Jake Fades is a gentle tale about family and change, filled with an assortment of well-drawn characters in a setting that feels real. The ins and outs of Zen practice are explained as the story unfolds, with just enough information not to interrupt the flow. You don’t need to know anything about Zen in order to follow it or understand the book. In Zen practice, the challenge is to let go of the self and simply be, revealed here through Jake’s dementia as it slowly encroaches on his mind.
The story reveals the dharma through interactions between the characters, not just in dialogue, but in small gestures and reactions. This really brings it to life and you get a sense of what it’s like to go on a Zen retreat and sit for hours in meditation, what it can do to your mind and how hard it can be to just sit.
The story unfolds at a leisurely pace, each moment is what it is, like a meditation on life.
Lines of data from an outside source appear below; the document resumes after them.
Simulation summary

NbRhZr2 [P4/mmm, No. 123] by LDA+SOC → density of states N(E) averaged over approximately E_F ± 0.2 eV 1.028 states/eV per atom, Fermi-surface average of v_F 3.521 10⁵ m/s
Ti4RuPd [P4/mmm] by DFT-HSE06 → density of states N(E) averaged over approximately E_F ± 0.2 eV 0.495 states/eV per atom, shear modulus (VRH average) 84.10 GPa, polycrystalline Young's modulus (Hill) 216.3 GPa, elastic modulus C11 304.7 GPa, elastic modulus C12 95.84 GPa, elastic modulus C13 126.2 GPa
FeNNi2Zn [P4/mmm, No. 123] by DFT-PBEsol → magnetic moment 0.2 Bohr magnetons per atom
Pb3O4 [Pbam], -0.75% biaxial strain in the (100) plane by DFT-HSE06 → calculated bandgap 1.9 eV; vs measured: unstrained Pb3O4 (red lead, P42/mbc): band gap = 2.14 eV
MoNbNi4Si6 [Pm, No. 6] by DFT (LDA) → ΔH_f -0.4 eV atom⁻¹
PRbS3 [Immm, No. 71] by DFT-HSE06 → calculated smallest direct gap 2.749 eV
H6MnNa3 [R-3, No. 148], ε_biax = -1.2% in the (11-20) plane by AM05 → largest local spin magnetic moment μ_spin 2.121 μ_B
In4BSb5 [Imm2], +1% biaxial strain in the (001) plane, other dimensions held by DFT-PBEsol → density of states N(E) averaged over approximately E_F ± 0.2 eV 0.063 states/eV per atom, strain energy per atom 1.965 meV per atom, direction-averaged in-plane stress σ_ip (positive for tension) 1.017 GPa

The concise prose is full of wisdom, clarity and humour, and shows how Zen works in a down-to-earth way. A beautiful book. Here’s a quote:
“He shrugged, split the leg from the thigh of his chicken. ‘We’ve got to be realistic,’ he said. He seemed utterly casual, as if chatting about the weather. ‘I don’t know if I can do it.’
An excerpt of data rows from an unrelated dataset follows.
Simulation summary

According to r²SCAN+rVV10, orthorhombic Li5 Sn6 (Immm, #71) has a formation enthalpy of -0.26 eV/atom.
According to HSE06, trigonal Ag1 Cu1 Lu2 Te4 (P3m1, #156) has a theoretical E_g of 1.37 eV.
According to PET-MAD, in a cluster expansion on structures that the potential relaxed and DFT didn't, cubic Al1 Ir2 Mg1 (Fm-3m, #225) (pair: Al Mg) has an anti-site defect concentration at T = 1000 K (MLIP-trained CE) of 50 % and an ordering energy from an MLIP-based cluster expansion of 1 meV/atom.
According to r2SCAN, hexagonal Ag3 Cu2 Y1 (P6/mmm, #191) has a maximum zone-center phonon frequency without the nonanalytic correction of 249 cm^-1, a minimum optical vibrational frequency of 17 cm^-1 and a vibrational frequency of yttrium moving in phase with its own copies of 77 cm^-1.
According to PBEsol, harmonic, LuPd2Ge2 (I4/mmm) (element: Ge) has a one-dimensional root mean square displacement of germanium atoms at 298 K (PBEsol) of 0.100 Å.
According to r²SCAN+rVV10, Zr2SiAs3 (P-4m2) has a total magnetic moment per atom of 0.00 Bohr magnetons per atom.
According to r2SCAN, monoclinic B2 Mo1 Ti4 (P2/m, #10) has a formation enthalpy of -0.50 eV/atom.
At the PBEsol level, cubic Ca1 Ga1 Li1 Mg1 (F-43m, #216) shows a ρ_calc of 2.89 g/cm3 and a Fermi-level density of states of 0.20 per eV per atom.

Because of the way we lived, seasonally, Jake hadn’t taught for six months. In past years he’d found a way to do weekend events, but this year he’d let it ride. Students came to see him – most lived in New England anyway – to talk and sit informally. He taught by phone, also a little by email, though he didn’t like that, wasn’t a good typist with those thick mechanic’s hands. But he hadn’t given a talk in six months.
‘You did fine around the shop all summer,’ I said.
Sometimes I would see him just sitting, parts spread in front of him on the table or floor. He might have a bewildered look, then he’d settle into a kind of calm, he’d sit and wait. After a while he’d begin working again.
‘Bicycles are one thing,’ he said. ‘Machines in general. All my life, drop me in front of a machine, parts all over the place, and even if I’ve never seen it before, I’ll get it together. Sooner or later I see it. But if I blank out in a talk, there are no parts on the floor. There’s nothing.’
You might have thought he’d be frustrated, angry, or sad, but he was just tearing into the chicken, that delighted little smile on his face. The leg went first, then he started on the breast.
Jake had always been a deliberate talker in the zendo, never prepared a thing. He liked to hold the kotsu, that little stick that priests carry, like a stake, plant it on the floor in front of him, and grip with both hands. He might pause for twenty seconds, thirty, waiting for the next point to come or the last to settle.
But last spring some of the pauses had been longer. It was as if he were trying to retrieve something way down there. Sometimes what he came up with seemed out of the blue. Zen talks are like that, make sudden leaps. But I’d wondered.”